Anonymous asked: What are your thoughts on the Chicago Teacher Strike?
I support the teachers.
There’s a lot more to it than what is being shown in the media.
The teachers are primarily demanding:
Smaller class sizes. Some classes can have upwards of 40-50 students in poorer neighborhoods.
Air conditioners installed in all classrooms that are without.
More wrap-around services for our schools including an on-staff nurse, counselors, etc. Currently the city has a city-wide ratio of 1 counselor to ~350 students, and many schools do not have a nurse or have a nurse that is present only one day a week.

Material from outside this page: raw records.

Ag 2.915 3.364 23.688
Ag 5.807 3.352 23.707
Ag 1.452 5.868 23.707
Ag 4.356 5.867 23.697
Ag 7.244 5.871 23.688
Ag 2.908 8.367 23.688
Ag 3.002 -0.056 25.999
Ag 1.452 2.628 25.999
Ag 8.613 4.973 25.999
Ag 7.253 -2.511 26.085
Ag 5.828 -0.005 26.084
Ag 8.705 0.02 26.084
Ag 4.362 2.518 26.085
Ag 7.245 2.499 26.084
Ag 2.91 5.049 26.084
Ag 5.787 5.024 26.084
Ag 1.452 7.536 26.085
Ag 4.37 7.529 26.084

A periodic cell with the fault and a point defect at one site (132 Ag and 1 N atoms), relaxed in r2SCAN:
133
Lattice="8.7106 -5.0291 0 0 10.0582 0 0 0 26.1051" pbc="T T T"
N 2.904 1.676 0.649
Ag 5.808 -3.353 2.374
Ag 8.699 -3.345 2.383
Ag 4.356 -0.852 2.383
Ag 7.246 -0.831 2.368
Ag 5.82 1.684 2.383
Ag 1.44 4.198 2.383
Ag 4.368 4.198 2.383
Ag 7.272 4.198 2.368
Ag 0 6.706 2.374
Ag 2.904 6.691 2.368
Ag 1.452 9.206 2.383
Ag 2.904 1.676 2.712
Ag 5.817 -1.681 4.748
Ag 7.268 0.832 4.748
Ag 8.701 3.348 4.748
Ag 1.453 5.878 4.748
Ag 4.355 5.878 4.748
Ag 7.25 5.861 4.748
Ag 2.904 -1.667 4.75
Ag 1.413 0.816 4.843
Ag 4.395 0.816 4.843
Ag 0.008 3.348 4.75
Ag 5.8 3.348 4.75
Ag 2.904 3.398 4.843
Ag 4.359 -2.508 7.116
Ag 7.264 -2.521 7.116
Ag 5.828 -0.012 7.147
Ag 7.255 2.509 7.116
Ag 0.008 5.028 7.116
Ag 5.8 5.028 7.116
Ag 8.69 5.017 7.147
Ag 2.904 5.053 7.147
Ag 1.449 7.55 7.116
Ag 2.904 -0.007 7.162
Ag 1.446 2.518 7.162
Ag 4.362 2.518 7.162
Ag 5.808 -3.353 9.483
Ag 8.706 -3.357 9.5
Ag 4.362 -0.841 9.5
Ag 7.27 -0.844 9.496
Ag 2.904 1.676 9.511
Ag 5.813 1.672 9.5
Ag 1.453 4.198 9.5
Ag 4.355 4.198 9.5
Ag 7.249 4.185 9.496
Ag 0 6.706 9.483
Ag 2.904 6.718 9.496
Ag 1.446 9.218 9.5
Ag 2.904 -1.673 11.864
Ag 5.81 -1.679 11.86
Ag 1.449 0.837 11.867
Ag 4.359 0.837 11.867
Ag 7.263 0.838 11.86
Ag 0.003 3.351 11.864
Ag 2.904 3.356 11.867
Ag 5.805 3.351 11.864
Ag 8.709 3.35 11.86
Ag 1.451 5.871 11.86
Ag 4.357 5.871 11.86
Ag 7.256 5.867 11.86
Ag 5.808 -3.353 14.236
Ag 8.708 -3.352 14.233
Ag 4.357 -0.841 14.233
Ag 7.259 -0.838 14.231
Ag 2.904 1.676 14.227
Ag 5.81 1.677 14.233
Ag 1.45 4.193 14.233
Ag 4.358 4.193 14.233
Ag 7.26 4.191 14.231
Ag 0 6.706 14.236
Ag 2.904 6.705 14.231
Ag 1.451 9.217 14.233
Ag 7.26 -4.191 16.602
Ag 5.807 -1.676 16.602
Ag 8.71 -1.675 16.6
Ag 1.453 0.839 16.591
Ag 4.355 0.839 16.591
Ag 7.259 0.838 16.602
Ag 2.904 3.351 16.591
Ag 5.809 3.354 16.6
Ag 1.453 5.867 16.602
Ag 4.355 5.867 16.602
Ag 0.001 8.383 16.602
Ag 2.904 8.38 16.6
Ag 4.357 -2.515 18.965
Ag 7.258 -2.515 18.965
Ag 0.005 0.003 18.958
Ag 2.904 0.001 18.955
Ag 5.803 0.003 18.958
Ag 1.453 2.514 18.955
Ag 4.355 2.514 18.955
Ag 7.261 2.514 18.965
Ag 0 5.031 18.965
Ag 2.904 5.024 18.958
Ag 5.807 5.031 18.965
Ag 1.451 7.543 18.965
Ag 5.808 -3.353 21.34
Ag 1.456 -0.842 21.319
Ag 4.352 -0.842 21.319
Ag 7.242 -0.828 21.319
Ag -0.001 1.682 21.319
Ag 2.904 1.676 21.322
Ag 5.809 1.682 21.319
Ag 1.447 4.189 21.319
Ag 4.361 4.189 21.319
Ag 7.276 4.201 21.319
Ag 0 6.706 21.34
Ag 2.904 6.686 21.319
Ag 8.659 -1.646 23.648
Ag 5.86 3.383 23.648
Ag 2.904 8.321 23.648
Ag 7.277 -4.169 23.701
Ag 5.78 -1.672 23.701
Ag 1.449 0.837 23.674
Ag 4.359 0.837 23.674
Ag 7.242 0.86 23.701
Ag 2.904 3.356 23.674
Ag 1.442 5.842 23.701
Ag 4.366 5.842 23.701
Ag 0.028 8.386 23.701
Ag 2.904 -0.249 25.975
Ag 1.236 2.639 25.975
Ag 4.572 2.639 25.975
Ag 7.197 -2.485 26.085
Ag 0.018 0.01 26.081
Ag 5.79 0.01 26.081
Ag 8.655 0.039 26.085
Ag 7.321 2.544 26.085
Ag 2.904 5.009 26.081
Ag 5.864 5.068 26.085
Ag 1.446 7.475 26.085
Ag 4.362 7.475 26.085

Focus on best practices and teacher evaluative systems away from standardized testing and towards more holistic methods of assessment. They would prefer the Danielson rubric which has been implemented.
These problems stem from the fact that schools are supported by local taxes, thus schools in poorer neighborhoods are underfunded and suffer. The teachers are evaluated in the underfunded school by the same metrics as teachers in well funded schools. This creates a lot of problems. If teacher salaries are to be tied to school performance without any additional considerations then those schools who reside in districts that are poorly funded and have classroom sizes of 40-50 students+ are being punished for factors beyond their control.
The next thing that these teachers are opposing are the charter schools that Rahm Emmanuel is giving contracts out to via political kickbacks.
They reason there is so much focus on wages and benefits is because technically salaries and benefits are the only issues that the teacher’s union can legally strike on. The issue of pay is largely settled, but because by law they can only strike for pay and benefits they are in a no win situation.
There is also the matter of Chicago Public Schools diverting $70 million to city police to avoid paying teachers’ contractual 4% raise last year.